I feel like the way I treated Brian when he was going through his Sydney phase. I probably hurt both of their feelings. That is something that I can never take back, but I wish I could have worded it differently.
Mom mentioned something to me today that I had once thought. But Sydney isn’t like that. I just wanted to look for a reason not to hurt anymore. That this whole Terry thing was completely made up and that this was a story for many reasons. One to make me jealous, the other to make it easier to break up with me, and the last to show me how much I hurt her by causing me the same pain. Not to say that I don’t deserve it, just that I wish I could be happy again.
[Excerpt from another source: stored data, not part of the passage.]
- interstitial H in amorphous In-Ga-Zn oxide (In:Ga:Zn = 3:2:1), mean over sites: HISS (remark: a learned potential made the glass; not checked against measurements; leaves out levels buried in the valence band, so may be too shallow; some of its traps are shallow in r2SCAN, and may ionise in a larger cell) filled Kohn-Sham defect level relative to the conduction band minimum (charge -1, as a hydroxyl beside two trapped electrons) -1.14 eV
- O vacancy filled by one H in amorphous In-Ga-Zn oxide, In:Ga:Zn atomic ratio 1:1:4, averaged over sites: DD-PBE0 (remark: a learned potential made the glass; not checked against measurements; leaves out levels buried in the valence band, so may be too shallow; some of its traps are shallow in r2SCAN, and may ionise in a larger cell) E_KS − E_CBM for the filled defect level, q = -1 -1.56 eV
{"formula": "Zr2PtNiSi4", "sg": "Pm", "case": "+3% biaxial strain in the (100) plane, other dimensions held", "xc": "PBEsol", "computed bandgap energy [eV]": 0.00}
{"formula": "ferroelectric perovskite CdTiO3", "sg": "Pna21", "measured": "CdTiO3 (phase not stated): band gap = 2.8 eV", "xc": "PBEsol", "computed bandgap energy [eV]": 2.41}
{"formula": "YPt2Ge2", "sg": "P4/nmm", "case": "at 6 GPa", "xc": "HSE06", "computed bandgap energy [eV]": 0.00}
{"formula": "TaCu2Al5", "sg": "I4/mmm", "case": "at 6 GPa", "xc": "HSE06", "computed bandgap energy [eV]": 0.00}
{"formula": "RhNiPt2Al4", "sg": "Imm2", "case": "-0.8% uniaxial strain along [010]", "xc": "HSE06", "computed bandgap energy [eV]": 0.00}
{"formula": "Cu2CdHfSe4", "sg": "I-42m", "case": "+1% uniaxial strain along [001]", "xc": "TASK", "computed bandgap energy [eV]": 1.46}
{"formula": "MgSc2TiO", "sg": "P4/mmm", "xc": "PBEsol", "computed bandgap energy [eV]": 0.00}
{"formula": "V2GaC", "sg": "P63/mmc", "case": "-1% uniaxial strain along [1-100]", "xc": "PBEsol", "computed bandgap energy [eV]": 0.00}
{"formula": "SrCdH4F8", "sg": "F222", "xc": "EV93", "computed bandgap energy [eV]": 6.25}
{"formula": "Ni2AuSn4", "sg": "R-3m", "case": "+1.2% biaxial strain in the (11-20) plane", "xc": "LDA", "computed bandgap energy [eV]": 0.00}
{"formula": "YAgSn", "sg": "P63mc", "xc": "WC", "computed bandgap energy [eV]": 0.00}
{"formula": "HfS2", "sg": "Pca21", "measured": "HfS2 (P-3m1): band gap = 1.96 eV", "xc": "HSE06", "computed bandgap energy [eV]": 1.95}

When in Jewel tonight with mom and Nate I mentioned that I could have gotten this girls number but never tried. I kind of regret it, I need to get over Sydney or I will never be able to be happy anymore. I can’t believe that I was so in love and still treated her so poorly. There are so many regrets that plague me, but the thing that bothers me is that Terry seems to be a really bad influence on Sydney. And the fact that I am so incredibly jealous of Terry. He doesn’t deserve the honor that is to be in the same room as Sydney. I miss Sydney, I miss being happy, I miss being able to tell her that I love her.
I was doing well today and then relapsed to the way I was on Thursday. I don’t know what it was. Just a thought about Sydney that caught me off guard and bam, my whole day was totally screwed up. I don’t want to spend my time at Millikin without her. She made me happy, she made me whole again. She made me want to be such a better person, and I lost my chance. I feel that I am the best man to make her happy in a relationship. I just screwed up and lost focus. I tried to float through life and get a gift. Well that didn’t happen. She has dated so many assholes that ruined my shot at a second chance with her. And I’m not sure if I really deserve a second chance or not, I just wish that I had one. I just wish I could have made up for all of the things that I screwed up. I am so much better than the person that I showed her. I showed her some asshole that didn’t deserve her, not the real Adam.